Are Body Cameras The Solution To Police Brutality?

Edric Parker, Opinions Editor

As a child many of us are introduced to police officers as protectors of the law. Cops are viewed as real-life superheroes. In the eyes of the youth, they are praised for the duty they serve as they put their life on the line while serving the community. While there are officers that are truly heroic, there are also those who are corrupt and that must be held accountable for their actions.

Although many recent cases of police brutality were racially motivated, the subject is becoming a problem of power as well. It has been shown that some police officers use excessive force and abuse the authoritative power of their position. This has prompted civilians and officers have asked for body cameras to be issued to . Some feel this action would help lower incidents of police brutality while also making residents feel safe around officers and more reassured that their lives aren’t threatened.
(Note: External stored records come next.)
Crystal record: Rb2ThAu2Se4 (C2/m)

Rb2ThAu2Se4 was modelled from K2ThAu2Te4 (C2/m) by replacing K by Rb, then replacing Te by Se.

How was it computed?
We optimised the atoms and lattice with plane-wave r2SCAN in our DFT code, keeping the symmetry. We then ran the hybrid HSE06 (VASP) on the result. For comparison we relaxed it with PBEsol (our DFT code).

Computing times, on virtual CPUs of a shared AMD EPYC server
Method | k-points | One run
r2SCAN (our DFT code) | 6×4×6 | 95 s on 1 CPU
PBEsol (our DFT code) | 6×4×6 | 62 s on 1 CPU
r2SCAN+SOC (our DFT code) | 6×4×6 | 72 s on 4 CPUs
mTASK (VASP) | 6×4×6 | not given
HSE06 (VASP) | 3×2×3 | not given
HSEsol (VASP) | 3×2×3 | not given
One run is the wall time to compute the 9-atom cell from scratch, at fixed geometry with those k-points, plus any analysis of its bands, orbitals and charges, which differs between methods.

An atom moved by 0.9 Å as the cell relaxed, so its bonds may not be those that it was built with. The cell's proportions changed by 40% as it relaxed. Spin-orbit coupling is left out of the properties listed below, though the crystal holds Th. A review of the runs doubts the band gap and harmonic-mean electron mass from PBEsol (our DFT code), as this method may have relaxed the cell to another structure than the given one.

Where are the atoms?
The crystal is monoclinic (C2/m). Its primitive cell in fractional coordinates:
a, b, c = 4.36, 8.097, 8.393 Å; α, β, γ = 109.51°, 105.05°, 90°
Rb 0.1379 0.5906 0.2758
Rb 0.8621 0.4094 0.7242
Se 0.1939 0.1926 0.3878
Se 0.8061 0.8074 0.6122
Se 0.4917 0.2465 0.9834
Se 0.5083 0.7535 0.0166
Au 0.3437 0.9858 0.6873
Au 0.6563 0.0142 0.3127
Th 0 0 0

What does the calculation predict?
Method | Band gap (eV) | Formation energy (eV/atom) | Volume per atom (Å³) | Harmonic-mean electron mass (m_e)
r2SCAN | 1.23 | −1.220 | 29.83 | 0.319
HSE06 | 1.67 | n/a | n/a | n/a
PBEsol | 0.54 | −1.037 | 27.73 | 0.216

In r2SCAN the gap is direct; the valence edge is mainly Se p and Au d. mTASK in the program VASP disagrees on the harmonic-mean electron mass, giving 0.611 m_e. The machine-learned potential MACE-MPA-0+D3(BJ) has no result, as it relaxes the crystal to another structure.

What is known of its stability?
At 0 K, r2SCAN finds no imaginary vibration at the zone centre, though PBEsol finds a vibration that is very soft or unstable.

Recently, certain areas have adopted this idea and have their officers wear body cameras. However, there have been multiple cases of cops turning their body cameras off before assaulting people. Some have shot and killed people with their body cameras on, or continue to attack people while being recorded by others.

According to the Washington Post, Police officers have been responsible for 917 killings in 2017, and the number is steadily rising towards the 963 deaths in 2016. While the highest recorded number of deaths were in 2014, with 1,100 deaths, this isn’t much of an improvement in the past few years. Police are nearing about 1000 killings per year if things stay at this pace and, although race plays a factor in this percentage, these killings include members of all ethnic backgrounds and ages who were unarmed individuals.

Recently, an officer’s body camera dating back to November 2016 recorded him planting evidence onto a suspect’s car before arresting him. Another officer fired multiple shots and killed an unarmed black man in handcuffs while his camera was recording. Daniel Shaver, a 26-year-old white male, was killed in a hotel hallway by an officer who ordered uncompromising demands at him and then fired an assault rifle while Shavers was on the ground face down with his hands up. The 27-year-old officer, whose rifle had the words “you’re f*****d” etched on it, was acquitted of all charges while the body camera recording was presented as evidence during the case. The officer was described as firing “an uncountable amount” at Shavers within a burst of seconds. Even when we have have body cameras, they’ve proved to not be effective enough against preventing police officers from ignoring the rights of citizens.

Therefore, the question continues to linger as to whether watching over police will lower the incidents of death and unnecessary force in police custody. After much research and observation, one could conclude that keeping an eye on officers with surveillance isn’t going to achieve anything. The problem with police brutality is up to the officers, their training, and the punishment that they will receive, which in many cases, isn’t much.

A way to reduce unnecessary force among police is to consistently convict the officers who have killed or beaten civilians, while also serving some form of punishment to officers who do things such as planting evidence on people. Too many times, police officers involved in these cases are given a paid administrative leave and don’t serve any prison time.

We need police academies to implement more strategies of safely obtaining suspects, while also getting rid of any cops who have records of using too much force or show prejudice while interacting with people. There are plenty of examples of cops who have taken armed individuals into custody alive while their own lives were truly in danger. The same effort needs to be put in by all cops to ensure the trust that people should have in them, instead of fear. People should feel that their officers “protect and serve”  as an obligation to do what is best for the community while also building a positive relationship with the residents.